By Hamisu Muhammad
Economic growth in West Africa is projected to rise to 3.8% in 2018 and 3.9% in 2019, the African Development Bank (AfDB) said in its African Economic Outlook released yesterday.
The outlook, which said the region’s economy rebounded to 2.5% in 2017, added that household consumption and the relative price recovery of certain materials are expected to contribute to this performance.
The report said after several good years, economic growth in West Africa stagnated at 0.5% in 2016.
The decline in the price of raw materials and the unimpressive performance of Nigeria, which alone accounts for about 70% of the sub region’s GDP, were some of the key factors identified as responsible for stagnation.
Marie-Laure Akin-Olugbade, Deputy Director General of the African Development Bank for West Africa, identified job creation, especially for young people as the big challenge for the sub-region.
“The 2018 Regional Economic Outlook for West Africa presents a comprehensive analysis of the economy and the labor market of 15 countries, focusing on macroeconomic stability, employment and poverty of the population living in West Africa.

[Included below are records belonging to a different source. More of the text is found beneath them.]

Computed values

r²SCAN run on TiBe4 [I4/mmm], (112) surface finished: work function = 4.81 eV
r²SCAN run on Al5CoFe4(110) slab [P4/mmm] finished: work function = 4.60 eV
r²SCAN run on AgHf2N(150) slab [Cmcm] finished: work function = 3.45 eV
r²SCAN run on V3Ta2C4(001) slab [C2/m] finished: work function = 3.59 eV
r²SCAN run on BiPd2Nd5(001) slab [I4/mcm] finished: work function = 3.49 eV
r2SCAN+rVV10 run on ThTaGe2 [Pnma], (010) surface finished: work function = 3.58 eV
r²SCAN run on TiCuAl [Amm2], (010) surface finished: work function = 4.46 eV
r²SCAN run on TlCu4Te3 [P4/mmm], (101) surface finished: work function = 4.48 eV
r²SCAN run on Cu2MgY2(110) slab [P4/mbm] finished: work function = 3.45 eV
r²SCAN run on Mo4W3Nb2(109) slab [I4/mmm] finished: work function = 4.59 eV
r²SCAN run on In3Rh4La2(041) slab [Cmce] finished: work function = 3.46 eV
r²SCAN run on orthorhombic CoMnGe(100) slab finished: work function = 3.95 eV
r²SCAN run on Th5NiBi3 [P63/mcm], (10-10) surface, no spin finished: work function = 3.65 eV
r²SCAN run on Rh4Mn(121) slab [I4/m] finished: work function = 4.88 eV
r²SCAN run on NiTaSi(001) slab [Pnma], non-spin-polarized finished: work function = 4.61 eV
r²SCAN run on Ag3Mg5(112) slab [I4/mcm] finished: work function = 3.67 eV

AsAuTe (C2/m), (001) face, 13.1 Å film
functional: HSE06
remark: doubtful
electron affinity (EA): 4.46 eV

Ag4Ga4Se7S (P1)
functional: AK13
electron effective mass: 0.21 mₑ

AgAl3Ni (R3m), (11-20) face, 4.2 Å film
functional: MACE-MPA-0 (machine-learned potential)
remark: doubtful: the cells may differ in a second way, such as a distortion that only some of them made, so their differences needn't come from the stated change
surface energy γ: 1.08 J m-2

SiTaTe (P4/nmm), neutral antisite Si on the Ta sublattice, 24-atom cell
functional: r2SCAN+rVV10
density of states within about 0.4 eV of the Fermi energy: 0.381 states/eV per atom

MnB2TiO6 (R-3)
functional: BEEF-vdW
theoretical largest energy gap near the Fermi level: 1.208 eV
theoretical electronic gap between occupied and empty levels: 1.208 eV

PtRuTa2 (I4/mmm), (100) face, 6.1 Å film
functional: r2SCAN
surface energy γ: 2.92 J m-2

AgCu6Ir (P4/mmm), Cd-for-Ag substitution, 1 in 4
functional: r2SCAN+SOC
substitutional energy: -0.20 eV

PdZn8 (I4/mmm), (100) surface, 8.1 Å film
functional: r2SCAN
mean nearest-neighbor separation: 2.612 angstrom
vertical distance between the film's topmost and bottommost nuclei: 6.803 angstrom
shortest interatomic contact: 2.577 angstrom

ordered TiBr2.5I0.5 (Amm2)
functional: r2SCAN+D3(BJ)
cell volume per atom: 29.7 A^3/atom

AlAu2Ca2 (C2/c), (100) face, 14.8 Å film
functional: PBEsol
surface energy γ: 0.71 J m-2

K4N6O12Ru (R-3), neutral O vacancy (4-fold site), 46-atom cell, from the pure elements
functional: PBEsol
energy of formation: 2.55 eV

As7Ga6In (Cm), P-for-As substitution (site 5 of 7), 1 in 21
functional: r2SCAN
unit-cell parameter a: 6.997 angstrom
unit-cell edge length b: 4.039 angstrom
length of lattice vector c: 23.27 angstrom
avg. dopant–NN distance (4 neighbors): 2.400 angstrom
lattice volume change on a per-atom basis: -0.684 %

As4AuLa2Pd3 (P-4m2), neutral O at an interstitial site, 30-atom cell
functional: PBEsol
density of states within about 0.4 eV of the Fermi energy: 0.343 states/eV per atom

GdTe6Tl9 (I4/m)
functional: PBEsol
unit-cell parameter a: 8.783 angstrom
length of lattice vector c: 13.02 angstrom
lab value: a = 8.87, c = 13.027 Å (polycrystal, powder X-ray diffraction)

AuIn (P21/m)
functional: PBEsol
theoretical band gap: 0.00 eV
lab value: AuIn (phase not stated): band gap 0 eV (a metal, no gap)

Hf2Se6Ti, neutral Ti vacancy in a sheet, 36-atom cell
functional: r2SCAN+D3(BJ)-ATM
work function φ: 6.30 eV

Computed values

- KNb2Se4 (Pmm2): r2SCAN meta-GGA net magnetization 0.09 Bohr magnetons per atom
- Nb$_5$Ge$_3$ (I4/mcm, no. 140), (101) surface: RPBE E$_{ad}$ of H using RPBE -0.99 eV, E$_{ad}$ of N using RPBE -2.15 eV, DFT-RPBE ΔΔE_ads(H − N) 1.17 eV
- RbCoS$_2$ (R$\bar{3}$m, no. 166), (10$\bar{1}$1) surface, NM calculation: r2SCAN+rVV10 E$_{surf}$ 0.51 J/m^2
- NdIrGe$_2$ (Immm, no. 71): r2SCAN meta-GGA (remark: 4f moments left out) net magnetization 0.00 Bohr magnetons per atom
- CaThCu$_2$Si$_2$ (P$\bar{3}$m1, no. 164), (01$\bar{1}$2) surface: r2SCAN meta-GGA E$_{surf}$ 1.17 J/m^2
- BaNi$_2$Si$_2$ (I4/mmm, no. 139): r2SCAN+rVV10 average volume per atom 19.2 Å3/atom; vs experiment: BaNi2Si2 (Cmcm): volume 19.70 Å³/atom (diffraction)
- LiMgCl3 (C2/m): r2SCAN+rVV10 average volume per atom 20.1 Å3/atom
- YBi$_2$O$_4$I (P4/mmm, no. 123), lead on the bismuth site: r2SCAN, against HSE06's band edges depth of the impurity acceptor level above the top of the valence band 0.40 eV, deepest defect transition level, from the nearer of the VBM and CBM 0.40 eV
- Si: silicon with 2 B added and 3 Si removed, in charge state −2, structure 4db6c8: PBEsol E − E$_{start}$ -0.38 eV
- CsRu$_2$P$_2$ (I4/mmm, no. 139): DFT (PBE) density ρ 5.65 g/cm^3, atomisation energy per atom 4.88 eV per atom, total DOS at the Fermi energy 0.50 per eV per atom
- KLiMoO$_4$ (Cc, no. 9): r2SCAN meta-GGA net magnetization 0.00 Bohr magnetons per atom
- PbTiO$_4$ (P$\bar{4}$2$_1$m, no. 113), (110) surface: G0W0@r2SCAN, with the vacuum from r2SCAN IP (G0W0) 8.08 eV, depth of the G0W0 quasiparticle conduction band edge below the vacuum level 5.86 eV
- Ti$_2$Cd$_3$ (P$\bar{3}$m1, no. 164): r2SCAN+rVV10 net magnetization 0.00 Bohr magnetons per atom
- NaHf3Pd4Pt (P4/nmm), (001) surface: r2SCAN+rVV10 E$_{surf}$ 0.23 J/m^2
- Al$_2$TeO$_6$ (P4$_2$/mnm, no. 136): r2SCAN+rVV10 net magnetization 0.00 Bohr magnetons per atom
- Ru$_2$Rh$_2$Ga$_3$Sn$_2$ (Cmmm, no. 65): r2SCAN meta-GGA average volume per atom 15.7 Å3/atom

DFT results

r2SCAN with spin-orbit coupling in second variation predicts that Mn3 Ni1 Ta2 (space group #123) has an orbital moment m_L of the most magnetic atom calculated with r²SCAN of -0.010 Bohr magnetons.
r2SCAN+rVV10 gives F6 Mg1 Pd1 Tl2 (space group #139) a formation energy from the elements of -2.35 eV per atom.
r2SCAN meta-GGA predicts that Fe3 Sb4 Th3 (space group #220) has a ρ_calc of 9.75 g/cm3, a formation energy ΔE_cp relative to the most competing phases of 249 meV atom⁻¹, an atomization energy per atom of 4.73 eV per atom and a density of states at the Fermi level of 0.54 per eV per atom.
HSE06 hybrid DFT gives Ba7 I6 O4 (space group #12) a calculated bandgap energy of 2.68 eV.
r2SCAN+rVV10 predicts that Bi1 Cl1 Mn1 O2 (space group #8) has a formation energy from the elements of -1.38 eV per atom.
r2SCAN meta-GGA predicts that Ca1 Mn1 Pb1 (space group #189) has a formation energy from the elements of -0.38 eV per atom.
r2SCAN+U gives F4 In1 Mo1 (space group #109) a magnetic moment of 0.00 μB per atom.
r2SCAN+U predicts that Cl4 F2 Nb1 V1 (space group #12) has a ρ_calc of 3.06 g/cm3.
r2SCAN meta-GGA gives F6 Hf1 Mg1 (space group #225) a magnetic moment of 0.00 μB per atom.
r2SCAN+U gives trirutile-type Li2MoF6 (remark: the magnetic order is undecided) a maximum local moment m_max of 1.11 Bohr magnetons, a magnetic polarization J of 0.23 T and an E(lowest non-FM order) − E(FM) of 0.0 meV per magnetic atom.
r2SCAN+U gives Mn2F5 (space group Pc) a maximum local moment m_max of 4.05 Bohr magnetons, a magnetic polarization J of 0.00 T and an E(lowest non-FM order) − E(FM) of -15 meV per magnetic atom.
r2SCAN meta-GGA gives Ag1 Bi2 K1 O4 (space group #5) a volume per atom of 17.7 Å³/atom.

DFT results

| Crystal | Symmetry | Case | Functional | Remark | Result | observed |
|---|---|---|---|---|---|---|
| Zn3CdSSe2Te | P1 | - | PBEsol | - | polycrystalline longitudinal elastic wave velocity vl 4.139 km s⁻¹; aggregate shear-wave velocity VS 2.122 km s⁻¹; Debye temperature ΘD from the average sound velocity 244.8 K | - |
| rutile VO2 | P42/mnm | at 5 GPa | HSE12s | - | volume per atom 9.4 Å³ per atom | VO2 (P42/mnm) at ambient pressure: volume 9.77 Å³/atom (diffraction) |
| K2PtS2 | Cmc21 | at 4 GPa | PBEsol | - | volume per atom 22.3 Å³ per atom | K2PtS2 (Immm) at ambient pressure: volume 23.82 Å³/atom (diffraction) |
| black P | Cmce, No. 64 | under uniaxial strain of -0.75% in the [100] direction | HSE06+D3(BJ) | without LO-TO splitting | highest Γ-point phonon frequency 499 cm^-1 | unstrained P (orthorhombic A17 black phosphorus, Cmce): highest zone-centre phonon 467 cm⁻¹ (Raman) |
| monoclinic Ag3AlGa2Se6 | C2, No. 5 | - | r2SCAN | - | directionally averaged hole effective mass (harmonic mean) 0.256 m_e; highest zone-center phonon frequency of the computed cell 355.2 cm^-1; mixing enthalpy with respect to P-4m2 AgAlSe2 and P-4m2 AgGaSe2 0.982 meV per atom | - |
| Sr3PCl3 | Pm-3m | - | LDA | - | calculated smallest direct gap 1.255 eV | - |
| Cd3HgS3Se | R3m | - | Stillinger-Weber (force field) | - | bulk modulus B 60 GPa | - |
| tetragonal Ta2MoCo | P4/mmm, No. 123 | - | BEEF-vdW | - | lowest ω_opt(Γ) (< 0 if imaginary) 87.70 cm^-1 | - |
| tetragonal CuSc3N2S2 | P-4m2, No. 115 | in the CuIn3N2S2 lattice | mTASK | - | calculated smallest direct gap 1.553 eV | - |
| orthorhombic ZnZrO3 | Pnma, No. 62 | - | r2SCAN-L | - | directionally averaged hole effective mass (harmonic mean) 1.071 m_e | - |
| cubic MnRhBi | F-43m, No. 216 | - | PBEsol | - | magnetic moment per atom 1.17 μB/atom | - |
| tetragonal Zr3NbN4 | I4/mmm, No. 139 | - | HISS | - | volume per atom 11.5 Å³ per atom | - |
| V3Al | Pm-3n | +1.5% uniaxial strain along [110] | LDA | - | magnetic moment per atom 0.00 μB/atom | - |
| orthorhombic Al6P5As | C222, No. 21 | - | WC | doubtful: it includes the strain energy of another functional's geometry | enthalpy of formation -0.58 eV per atom | - |
| NbNi6Ge | P-6m2 | - | LDA | - | volume per atom 11.2 Å³ per atom | - |
| monoclinic ZnGaAlS2O2 | C2, No. 5 | biaxially strained by -1% in the (001) plane | HSE06 | - | cell parameter a 6.700 Å; unit-cell edge length b 9.209 Å; lattice constant c 4.896 Å; density 3.740 g cm⁻³; avg. NN distance rNN 1.953 Å; distance from aluminum to the closest atom in its first coordination shell 1.771 Å | - |
| InGaAs2O8 | Immm | - | r2SCAN | - | directionally averaged hole effective mass (harmonic mean) 1.449 m_e; highest zone-center phonon frequency of the computed cell 823.5 cm^-1; mixing enthalpy with respect to Cmmm GaAsO4 and Cmmm InAsO4 23.28 meV per atom | - |
| tetragonal K2MnCl4Br2 | I4/mmm, No. 139 | +2.4% (001) biaxial strain, out-of-plane dimension fixed | DD-r2SCANH | - | magnetic moment per atom 0.33 μB/atom | - |
| frankdicksonite (BaF2) | - | biaxially strained by +1.6% in the (110) plane | PET-OMat-S (machine-learned potential) | - | volume per atom 21.1 Å³ per atom | unstrained BaF2 (Fm-3m): volume 19.86 Å³/atom (diffraction) |
| Cs3Au3P2 | R-3m | +2.25% uniaxial strain along [11-20] | HSE06 | - | calculated E_gap 1.69 eV | - |
| rhombohedral HfSnPtSe6 | R3, No. 146 | 3 GPa | TASK | - | calculated E_gap 0.85 eV | - |
| InB3N2Sb2 | P-4m2 | - | AM05 | - | average DOS within approximately ±0.2 eV of the Fermi level 0.162 states/eV per atom | - |
| rhombohedral RbBrF2 | R-3m, No. 166 | biaxially strained by -1.5% in the (0001) plane | vdW-DF-cx | - | lowest ω_opt(Γ) (< 0 if imaginary) 81.98 cm^-1 | - |
| tetragonal TiRh2Pd | P4/mmm, No. 123 | - | PBEsol | without LO-TO splitting | highest Γ-point phonon frequency 235 cm^-1 | - |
Computed values

crystal & space group & method & misfit strain for the best symmetry-preserving match to Si(111) [%] & area of the smallest cell lattice-matched to silicon (111) to within 2% [Å²] & ε$_{misfit}$ for the best simple lattice match to Si(111) without symmetry breaking [%] & in-plane strain for the best simple epitaxial match to the silicon (111) substrate [%] \\
\hline
La3YO6 & R-3 & r2SCAN & 24.1 & 90 & 24.1 & 9.4 \\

orthorhombic Cs₂LiPO₄ (Cmc2₁) was studied in r²SCAN, where its ratio of bulk modulus to shear modulus equals 2.17, its compressional wave velocity equals 3.50 km s⁻¹, its shear-wave speed cs equals 1.87 km s⁻¹, its mean sound velocity vm equals 2.09 km s⁻¹, its characteristic Debye temperature Θ equals 239 K and its minimal lattice thermal conductivity (k_min) equals 0.59 W/m·K.
Within r²SCAN, orthorhombic TaRuSi (Pnma) (remark: metallic, and in good metals electrons carry most of the heat) is found to have a ratio of bulk modulus to shear modulus of 2.21, a compressional wave velocity of 5.96 km s⁻¹, a shear-wave speed cs of 3.17 km s⁻¹, a mean sound velocity vm of 3.54 km s⁻¹, a characteristic Debye temperature Θ of 431 K and a minimal lattice thermal conductivity (k_min) of 1.1 W/m·K. In experiments on TaRuSi (orthorhombic TiFeSi type, Ima2), the Debye temperature is 296 K (ceramic, calorimetric, low-temperature specific heat).
trigonal Cu₂FeF₉ (P3̄m1) was studied in r2SCAN+U, where its ratio of bulk modulus to shear modulus equals 2.06, its compressional wave velocity equals 7.20 km s⁻¹, its shear-wave speed cs equals 3.91 km s⁻¹, its mean sound velocity vm equals 4.36 km s⁻¹, its characteristic Debye temperature Θ equals 548 K and its minimal lattice thermal conductivity (k_min) equals 1.5 W/m·K.
Within r²SCAN, NiZrSe2 (P2/m) (remark: metallic, and in good metals electrons carry most of the heat) is found to have a ratio of bulk modulus to shear modulus of 2.01, a compressional wave velocity of 4.68 km s⁻¹, a shear-wave speed cs of 2.56 km s⁻¹, a mean sound velocity vm of 2.85 km s⁻¹, a characteristic Debye temperature Θ of 316 K and a minimal lattice thermal conductivity (k_min) of 0.75 W/m·K.
Within r2SCAN+rVV10, HgInPSe (R3m) is found to have a ratio of bulk modulus to shear modulus of 2.70, a compressional wave velocity of 3.75 km s⁻¹, a shear-wave speed cs of 1.87 km s⁻¹, a mean sound velocity vm of 2.10 km s⁻¹, a characteristic Debye temperature Θ of 208 K and a minimal lattice thermal conductivity (k_min) of 0.46 W/m·K.
hexagonal Ba₂AuZnSn₂ (P6̄m2) was studied in r²SCAN (remark: metallic, and in good metals electrons carry most of the heat), where its ratio of bulk modulus to shear modulus equals 1.82, its compressional wave velocity equals 3.33 km s⁻¹, its shear-wave speed cs equals 1.88 km s⁻¹, its mean sound velocity vm equals 2.09 km s⁻¹, its characteristic Debye temperature Θ equals 196 K and its minimal lattice thermal conductivity (k_min) equals 0.39 W/m·K.
monoclinic BaSr₂Au₂ (P2₁/m) was studied in r²SCAN (remark: metallic, and in good metals electrons carry most of the heat), where its ratio of bulk modulus to shear modulus equals 2.30, its compressional wave velocity equals 2.62 km s⁻¹, its shear-wave speed cs equals 1.37 km s⁻¹, its mean sound velocity vm equals 1.54 km s⁻¹, its characteristic Debye temperature Θ equals 138 K and its minimal lattice thermal conductivity (k_min) equals 0.27 W/m·K.
tetragonal YFeGa₅ (P4/mmm) was studied in r²SCAN (remark: metallic, and in good metals electrons carry most of the heat), where its ratio of bulk modulus to shear modulus equals 1.47, its compressional wave velocity equals 4.89 km s⁻¹, its shear-wave speed cs equals 2.92 km s⁻¹, its mean sound velocity vm equals 3.23 km s⁻¹, its characteristic Debye temperature Θ equals 371 K and its minimal lattice thermal conductivity (k_min) equals 0.89 W/m·K.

Sn2SiC in P-6m2 by rev-vdW-DF2 -> ρ_calc 4.732 g/cc, mean nearest-neighbour (NN) spacing 2.618 Å, lattice constant a 4.534 Å, c 5.469 Å, avg. NN distance at the Sn site (3 neighbors) 2.618 Å
fcc iron by DFT-PBE -> electronic DOS in a window of about ±0.2 eV centered on the Fermi energy 1.469 states/eV per atom, avg. Fermi velocity v_F 3.732 10⁵ m/s, spin polarization P close to the Fermi level 16.95 %, G_Hill 140.0 GPa, aggregate Young's modulus Y (VRH) 344.2 GPa, elastic constant C44 184.7 GPa [observed: Young's modulus 120 GPa (austenite (fcc), 1185 K, dynamic technique), C44 77 GPa (γ (fcc), single crystal, 1428 K, adiabatic, approximate); Fe (Im-3m): shear modulus 78 GPa (polycrystal, 300 K)]
In2SeS, 2D sheet, in-plane ε_xx = ε_yy = +1.2% by DFT-PBE -> calculated minimum vertical band gap 1.533 eV
monoclinic Pt2Pd3RuSi3 in Pm, uniaxial [100] strain of -2.25%, laterally clamped by DFT-r2SCAN -> electronic DOS in a window of about ±0.2 eV centered on the Fermi energy 0.376 states/eV per atom, longitudinal stress in uniaxial tension (+) or compression (−) -6.760 GPa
DFT-r2SCAN run on Hf3TiO8 (No. 166), at 16 GPa finished: theoretical VBM–CBM gap = 2.47 eV
DFT-HSE06 run on Ta4ReS10 (No. 8), keeping the Ta4ReSe10 lattice finished: theoretical VBM–CBM gap = 0.00 eV
r2SCAN+D3(BJ) run on HgBr2 (Cmc21), at 3 GPa (remark: doubtful) finished: theoretical VBM–CBM gap = 1.97 eV; vs expt.: HgBr2 (Cmc21) at ambient pressure: band gap 3.3 eV
DFT-HSE06 run on CsCl-type HfIr finished: theoretical VBM–CBM gap = 0.00 eV
DFT-HSE06 run on SrMgZn2Ga2 (P-3m1), on the lattice of SrMgAg2Ga2 finished: theoretical VBM–CBM gap = 0.00 eV
PBEsol+DMFT run on MnFe6Al5 (No. 65), -3% isotropic strain within the (001) plane finished: theoretical VBM–CBM gap = 0.00 eV
mBJ run on SiGe (No. 58), keeping the SiSn lattice (remark: doubtful: the gap is so narrow that the bands may be crossed or inverted) finished: theoretical VBM–CBM gap = 0.13 eV; vs expt.: Si0.5Ge0.5 (alloy, amorphous): optical gap 1.45 eV (film, hydrogenated a-Si,Ge:H, about 50 at.% Ge, glow discharge, Tauc plot)
PBEsol+SOC run on Ta2MnFeIr2Al2 (No. 115) finished: theoretical VBM–CBM gap = 0.00 eV
DFT-r2SCAN run on LaRu12B6 (No. 166) finished: theoretical VBM–CBM gap = 0.00 eV
r2SCAN+rVV10 run on La2Co2Si (No. 166) finished: theoretical VBM–CBM gap = 0.00 eV
DFT-HSE06 run on MnPd2Co (No. 139) finished: theoretical VBM–CBM gap = 0.00 eV
N12-SX run on Ca2Ir4InSi3 (P-4m2) finished: theoretical VBM–CBM gap = 0.00 eV
HSE12s+SOC run on PdAl6 (No. 123) finished: theoretical VBM–CBM gap = 0.00 eV
DFT-HSE06 run on Sb2O3 (P63mc), at 8 GPa finished: theoretical VBM–CBM gap = 1.44 eV; vs expt.: Sb2O3 (senarmontite, Fd-3m) at ambient pressure: band gap 4.2 eV
GLLB-SC run on Cs2SiF6 (No. 225), +2% (111) biaxial strain, out-of-plane dimension fixed finished: theoretical VBM–CBM gap = 13.20 eV
HSEsol run on RbLiH2Br2Cl2 (No. 5), +1.2% uniaxial deformation along [010] finished: theoretical VBM–CBM gap = 5.58 eV
TASK run on Cs2RbTl3I6 (C2/m), -3.6% biaxial strain in the (001) plane, other dimensions held finished: theoretical VBM–CBM gap = 4.97 eV
vdW-DF2 run on BiNbO4 (No. 13) finished: theoretical VBM–CBM gap = 2.23 eV; vs expt.: BiNbO4 (Pnna): band gap 3.08 eV (powder, diffuse reflectance)
DFT-HSE06 run on InGaAl4P2As4 (No. 12) finished: theoretical VBM–CBM gap = 0.00 eV
HSE06+D3(BJ) run on C6H8O4 (No. 1), at 4 GPa finished: theoretical VBM–CBM gap = 4.56 eV
r2SCAN+D3(BJ) run on ZrTi2Pd5 (Imm2) finished: theoretical VBM–CBM gap = 0.00 eV
DFT-HSE06 run on Ba2CaNAs (P4/mmm) finished: theoretical VBM–CBM gap = 0.28 eV
DFT-PBEsol run on Ti4Se3Te5, 2D slab, keeping the Zr4Se3Te5 lattice finished: theoretical VBM–CBM gap = 0.00 eV
HSE12 run on CClF3 (No. 36) finished: theoretical VBM–CBM gap = 9.19 eV
DFT-HSE06 run on AgGaSO (P1), P1 order with 60% unlike pairs (remark: doubtful: a label or description may not fit the structure that was computed) finished: theoretical VBM–CBM gap = 1.83 eV
DD-r2SCANH run on SrWO4 (No. 141) finished: theoretical VBM–CBM gap = 7.88 eV
HSE06+D3(BJ) run on PdO2F2 (P-1) finished: theoretical VBM–CBM gap = 2.13 eV
LDA (VWN) run on CrRh2Pb (No. 139), +2% (001) biaxial strain, out-of-plane dimension fixed finished: theoretical VBM–CBM gap = 0.00 eV
OFR2 run on SnTe (Pnma) finished: theoretical VBM–CBM gap = 0.46 eV; vs expt.: SnTe (NaCl type, Fm-3m): band gap 0.18 eV (at L)
BEEF-vdW run on TiNb2TaSi4 (Pmm2), on the lattice of TiMo2TaSi4 finished: theoretical VBM–CBM gap = 0.00 eV
DFT-PBEsol run on Cu2PbSe2Te (No. 44) finished: theoretical VBM–CBM gap = 0.00 eV
DFT-PBEsol run on Sc4Bi3Se (Pm-3m), Immm order with 50% unlike pairs finished: theoretical VBM–CBM gap = 0.00 eV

Let us not forget that some of the countries in this sub-region are facing enormous security challenges,” she said.
The regional economic studies were released in Tunis (North Africa), Abidjan (West and Central Africa), Nairobi (Eastern Africa) and Pretoria (Southern Africa).
“By offering regional approaches for the first time, we want to leverage the Bank’s expertise and give more depth of analysis and relevance to this publication,” said Celestin Monga, Chief Economist and Vice President of the African Development Bank’s Economic Governance and Knowledge Management.
On the North Africa, the report said the region ended 2017 with growth of 4.9% of real GDP, up from 3.3% recorded in 2016. The region’s economic performance is above a 3.6% average for the continent. Overall, growth in the North Africa region was fuelled by new high value-added sectors such as electronics and mechanics, as well as private and public consumption. The region’s outlook remains positive for 2018 and 2019, on account of structural reforms. Growth in North Africa is expected to reach 5% and 4.6% respectively in 2018 and 2019.
According to Nnena Nwabufo, the Bank’s Deputy Director General for the East Africa Region, the East African Economic Outlook highlights a number of policies that member countries must implement to transform their economies.
The report said the outlook remains positive for 2018 and 2019, with growth expected to continue, reaching 5.9% in 2018 and 6.2% in 2019.
On the Southern Africa, the report estimated at 1.6% on average in 2017, real GDP growth in Southern Africa is expected to improve to 2% in 2018 and 2.4% in 2019.
However, economic forecasts remain cautious, especially given the very different growth patterns of the region’s economies. The economic “locomotive” of the region, South Africa, shows signs of slow growth, and possibly declining growth, while low-income countries and the economies in transition, such as Madagascar and Mozambique, recorded more important growth.
“High fiscal deficits and rising public debt pose challenges to macroeconomic stability in several southern African countries. Governments should put in place measures to improve the mobilization of domestic resources and funds from the private sector to ensure adequate levels of development spending, stimulate growth and create jobs, especially for young people, “said Stefan Muller, Bank’s Senior Economist for Southern Africa.
On Central Africa, the report said “With improvements in the economic situations of Congo and Equatorial Guinea, the economic performance of the sub-region is expected to improve in 2018 and 2019. It would be good to include this improvement over time through the diversification of economies of the sub region,” said Racine Kane, Deputy Director General of the African Development Bank for Central Africa.